The adsorption of PO43- on lake sediments has an important influence on the transport, degradation, and ultimate fate of P in lake ecosystems. Organic matter in sediment strongly affects PO43- adsorption, with light fraction organic matter (LFOM), the labile fractions representing only a small proportion of the total organic matter, playing a key role in nutrient cycling in lakes. However, little is known about the effect of LFOM on PO43- adsorption by sediments. This study examined the effects of LFOM removal on PO43- adsorption by lake sediments with different trophic status. Results showed that the removal of LFOM did not significantly affect PO43- adsorption kinetics, which was greatest during the first 0.5 h and reached an equilibrium state thereafter. The amount of PO43- adsorbed decreased due to LFOM removal from the sediments, especially in the first 0.5 h. The PO43- adsorption rates for the sediments from Gonghu Lake, Wuli Lake and Yuehu lake decreased from 302.44 mg (kg h)−1 to 138.93 mg (kg h)−1, 322.88 mg (kg h)−1 to 149.21 mg (kg h)−1 and 415.36 mg (kg h)−1 to 46.77 mg (kg h)−1, respectively. The removal of LFOM accelerated PO43- release from sediments to the overlying water, and PO43- adsorption efficiency decreased by 83.75%, 70.90% and 66.75% for Gonghu Lake, Wuli Lake and Yuehu Lake, respectively. Two plausible explanations contributed to the decrease, one was the replacement of PO43- which was in the form of Fe/Al-bound P in the sediment by OH due to the increased pH, and the other is the destruction of LFOM colloids by the carboxyl group (COOH) and hydroxyl (–OH).

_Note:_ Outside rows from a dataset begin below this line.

Computed values

With r2SCAN shifted to the HSE06 gap, we obtain for LiAcNpO5 (C2/c, no. 15) an absorption threshold for vertical transitions at α = 1 μm⁻¹ of 4.31 eV, a calculated absorption onset relative to the band gap of 0.45 eV, an absorption threshold for vertical transitions at α = 10 μm⁻¹ of 5.02 eV, an absorption coefficient at 589 nm from direct transitions of 0.00 per μm and a theoretical maximum power conversion efficiency of a 0.5 μm thick solar cell from direct absorption of 0.0 %.
With r2SCAN shifted to the HSE06 gap, we obtain for cesium metaphosphate (CsPO3) (P2_1/c, no. 14) an absorption threshold for vertical transitions at α = 1 μm⁻¹ of 7.74 eV, a calculated absorption onset relative to the band gap of 0.62 eV, an absorption threshold for vertical transitions at α = 10 μm⁻¹ of 8.81 eV, an absorption coefficient at 589 nm from direct transitions of 0.00 per μm and a theoretical maximum power conversion efficiency of a 0.5 μm thick solar cell from direct absorption of 0.0 %.
With r2SCAN shifted to the HSE06 gap, we obtain for CaGaAlS4 (Cmcm, no. 63) an absorption threshold for vertical transitions at α = 1 μm⁻¹ of 3.63 eV, a calculated absorption onset relative to the band gap of 0.83 eV, an absorption threshold for vertical transitions at α = 10 μm⁻¹ of 4.69 eV, an absorption coefficient at 589 nm from direct transitions of 0.00 per μm and a theoretical maximum power conversion efficiency of a 0.5 μm thick solar cell from direct absorption of 1.1 %.
With r2SCAN+rVV10 shifted to the HSE06 gap, we obtain for C13H14O3S (P-1, no. 2) an absorption threshold for vertical transitions at α = 1 μm⁻¹ of 4.29 eV, a calculated absorption onset relative to the band gap of 0.05 eV, an absorption threshold for vertical transitions at α = 10 μm⁻¹ of 4.39 eV, an absorption coefficient at 589 nm from direct transitions of 0.00 per μm and a theoretical maximum power conversion efficiency of a 0.5 μm thick solar cell from direct absorption of 0.0 %.
Calculations on double perovskite NiMnIn2O6 with r2SCAN+U shifted to the HSE06 gap yield an absorption threshold for vertical transitions at α = 1 μm⁻¹ of 3.02 eV, a calculated absorption onset relative to the band gap of 0.28 eV, an absorption threshold for vertical transitions at α = 10 μm⁻¹ of 3.23 eV, an absorption coefficient at 589 nm from direct transitions of 0.00 per μm and a theoretical maximum power conversion efficiency of a 0.5 μm thick solar cell from direct absorption of 4.3 %.
Calculations on BaLa4Cr4TiO15 (Cmmm, no. 65) with r2SCAN+U shifted to the HSE06 gap yield an absorption threshold for vertical transitions at α = 1 μm⁻¹ of 3.48 eV, a calculated absorption onset relative to the band gap of 0.19 eV, an absorption threshold for vertical transitions at α = 10 μm⁻¹ of 3.95 eV, an absorption coefficient at 589 nm from direct transitions of 0.00 per μm and a theoretical maximum power conversion efficiency of a 0.5 μm thick solar cell from direct absorption of 1.6 %.
With r2SCAN shifted to the HSE06 gap, we obtain for NaCuCd2F8 (Cmmm, no. 65) an absorption threshold for vertical transitions at α = 1 μm⁻¹ of 3.38 eV, a calculated absorption onset relative to the band gap of 0.13 eV, an absorption threshold for vertical transitions at α = 10 μm⁻¹ of 3.49 eV, an absorption coefficient at 589 nm from direct transitions of 0.00 per μm and a theoretical maximum power conversion efficiency of a 0.5 μm thick solar cell from direct absorption of 1.9 %.
With r2SCAN shifted to the HSE06 gap, we obtain for Tl3Ba2PaO6 (C2/m, no. 12) an absorption threshold for vertical transitions at α = 1 μm⁻¹ of 3.07 eV, a calculated absorption onset relative to the band gap of 0.21 eV, an absorption threshold for vertical transitions at α = 10 μm⁻¹ of 3.30 eV, an absorption coefficient at 589 nm from direct transitions of 0.00 per μm and a theoretical maximum power conversion efficiency of a 0.5 μm thick solar cell from direct absorption of 3.5 %.
Calculations on Na3In(PO4)2 (C2/m) with r2SCAN shifted to the HSE06 gap yield an absorption threshold for vertical transitions at α = 1 μm⁻¹ of 6.44 eV, a calculated absorption onset relative to the band gap of 1.07 eV, an absorption threshold for vertical transitions at α = 10 μm⁻¹ of 7.12 eV, an absorption coefficient at 589 nm from direct transitions of 0.00 per μm and a theoretical maximum power conversion efficiency of a 0.5 μm thick solar cell from direct absorption of 0.0 %.
Calculations on Mg2MnF6 (P-31m, no. 162) with r2SCAN+U shifted to the HSE06 gap yield an absorption threshold for vertical transitions at α = 1 μm⁻¹ of 7.29 eV, a calculated absorption onset relative to the band gap of 1.11 eV, an absorption threshold for vertical transitions at α = 10 μm⁻¹ of 9.30 eV, an absorption coefficient at 589 nm from direct transitions of 0.00 per μm and a theoretical maximum power conversion efficiency of a 0.5 μm thick solar cell from direct absorption of 0.0 %.
With r2SCAN shifted to the HSE06 gap, we obtain for Rb2YAcO4 (P2/m, no. 10) an absorption threshold for vertical transitions at α = 1 μm⁻¹ of 4.74 eV, a calculated absorption onset relative to the band gap of 0.59 eV, an absorption threshold for vertical transitions at α = 10 μm⁻¹ of 5.47 eV, an absorption coefficient at 589 nm from direct transitions of 0.00 per μm and a theoretical maximum power conversion efficiency of a 0.5 μm thick solar cell from direct absorption of 0.0 %.
With r2SCAN shifted to the HSE06 gap, we obtain for RbAcSiO4 (P21/m) an absorption threshold for vertical transitions at α = 1 μm⁻¹ of 6.27 eV, a calculated absorption onset relative to the band gap of 0.51 eV, an absorption threshold for vertical transitions at α = 10 μm⁻¹ of 7.23 eV, an absorption coefficient at 589 nm from direct transitions of 0.00 per μm and a theoretical maximum power conversion efficiency of a 0.5 μm thick solar cell from direct absorption of 0.0 %.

Research highlights► The LFOM removal decreased the PO43- adsorbed, especially in the first thirty minutes. ► The replacing ion and destroying colloid were the reasons of decrease PO43- adsorbed. ► The use of heavy liquid NaI isolated LFOM was the physical protection of organic matter. ► The LFOM removal demolished the colloid material, and exposure mineral and oxide surfaces.